— Exercise instructions —
Lines to be reproduced exactly: the one that holds "A: The volume is 8.9 Å³ per atom." and all those after it through the end of the data. Include no others.
==== Data under study ====
Task: estimate the DFT-PBE result for hexagonal Pd2Ge (P-62m).
Answer: volume 15.4 Å³ per atom

Q: What does DFT (LDA) give for cubic ordered GaSb₀.₇₅As₀.₂₅ (P4̄3m)?
A: The volume is 26.4 Å³ per atom.

Q: What does DFT-r2SCAN give for monoclinic NiPtGeSi (P2₁/m)?
A: The volume is 14.3 Å³ per atom.

Q: What does DFT-PBEsol give for monoclinic ordered Sn₀.₂₅Si₀.₇₅O₂ (C2/m)?
A: The volume is 8.9 Å³ per atom.

Task: estimate the MACE-MPA-0 (machine-learned potential) result for cubic rubidium auride (Pm3̄m).
Answer: volume 36.5 Å³ per atom
In the lab, it shows a volume of 34.64 Å³/atom (diffraction).

Q: What does DFT-r2SCAN give for rhombohedral ordered Cd₀.₅Zn₀.₅O (R3m)?
A: The volume is 14.0 Å³ per atom.

Q: What does DFT-PBE give for MnNiSeTe (P3m1)?
A: The volume is 18.8 Å³ per atom.

Q: What does DFT-PBEsol give for rhombohedral ordered Ga₀.₅Al₀.₅Sb (R3m)?
A: The volume is 29.0 Å³ per atom.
====
— Output for this task —
A: The volume is 8.9 Å³ per atom.

Task: estimate the MACE-MPA-0 (machine-learned potential) result for cubic rubidium auride (Pm3̄m).
Answer: volume 36.5 Å³ per atom
In the lab, it shows a volume of 34.64 Å³/atom (diffraction).

Q: What does DFT-r2SCAN give for rhombohedral ordered Cd₀.₅Zn₀.₅O (R3m)?
A: The volume is 14.0 Å³ per atom.

Q: What does DFT-PBE give for MnNiSeTe (P3m1)?
A: The volume is 18.8 Å³ per atom.

Q: What does DFT-PBEsol give for rhombohedral ordered Ga₀.₅Al₀.₅Sb (R3m)?
A: The volume is 29.0 Å³ per atom.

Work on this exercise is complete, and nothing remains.